In the OT, anointing with oil usually signifies consecration – to kingship or priesthood. It is denoted “the oil of gladness”. On the other hand oil was a humble thing readily available (even to the poor widow in Elijah’s day) used in cooking and other household activities. What significance does it have in this context of healing? Do the disciples carry oil with them that has already been blessed by Jesus? Or do they use the household oil of the places they stay?
Jesus sends out the disciples with only a staff, a single outfit, sandals, and a purse (perhaps holding a phial of oil?); they are to be as vulnerable as he has been during his preaching days. Viewers of “Race across the World” (BBC UK) might be moved by the kindness of strangers offering lifts and beds to the travellers without charge. The imposed vulnerability of the competition contract requires the adventurers to engage much more readily with the people around them. Perhaps Jesus also had this in mind.
Jesus leads us in this vulnerability. But he is sending them away from him. Part of leadership is cultivating in those you are leading, a personal sense of identity with the leader and their values. In Jesus’ absence, he still holds sway and guides the travellers because he has made his ideals, their own.

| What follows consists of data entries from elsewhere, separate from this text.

| compound | space group | system | functional | remark | ionization potential [eV] |
|---|---|---|---|---|---|
| SnSb2Te4 | R-3m | (0001) facet, from the bulk band edges | ML-r2SCAN+rVV10 | - | 4.61 |
| Ba3Ti3P6S8O16 | C2 | (11-1) facet, from the bulk band edges | ML-r2SCAN | - | 6.54 |
| Ba5RaO6 | C2/m | (010) facet, from the bulk band edges | ML-r2SCAN | - | 2.93 |
| NdTaO4 | C2/c | (001) facet, from the bulk band edges | ML-r2SCAN | 4f levels left out | 7.26 |
| Ga2TeF10 | P-1 | (100) facet, from the bulk band edges | ML-r2SCAN+U+rVV10 | - | 9.46 |
| BaGd2PdO5 | P4/mbm | (201) facet, from the bulk band edges | ML-HSE06 | - | 5.36 |
| Ca2Sc2O5 | Cmcm | (001) facet, from the bulk band edges | ML-HSE06 | - | 5.78 |
| Li13ZrV6Sb5Te6 | P1 | (321) facet, from the bulk band edges | ML-r2SCAN | - | 3.70 |
| Y2VCo3Cu3O13 | Cm | (010) facet, from the bulk band edges | ML-r2SCAN+U | - | 5.87 |
| C12H8Cl2N4Pd | P2_1/c | (011) facet, from the bulk band edges | ML-HSE06 | - | 6.87 |
| Cd2SbAs | P212121 | (110) surface, from the bulk band edges | ML-r2SCAN+rVV10 | - | 4.65 |
| Ba3ZnPtO6 | R-3c | (10-11) facet, from the bulk band edges | ML-r2SCAN | - | 3.87 |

In the early days, “what would Jesus do” might be the question. By the time they return, they will be looking in their own heart for the answer.
So why the oil? A sign of the extraordinary sacredness of the ordinary? Perhaps by the time their phial of oil has run out, they will have learnt, from their in-heart, how to touch.
Questions:
1.This oil of healing might be considered one of the earliest sacramentals of the Church. How do you use sacramentals in your own faith experience? How important are they to you?
2. Blessed oil brought from Jesus, or household oil provided by the householder. Which do you imagine it to be – and why?
3. What is your experience of the message of Jesus becoming “in-heart” for yourself?
4. How does the vulnerability which Jesus teaches, challenge you? Has it become “in-heart” if so, why, how? If not, why not?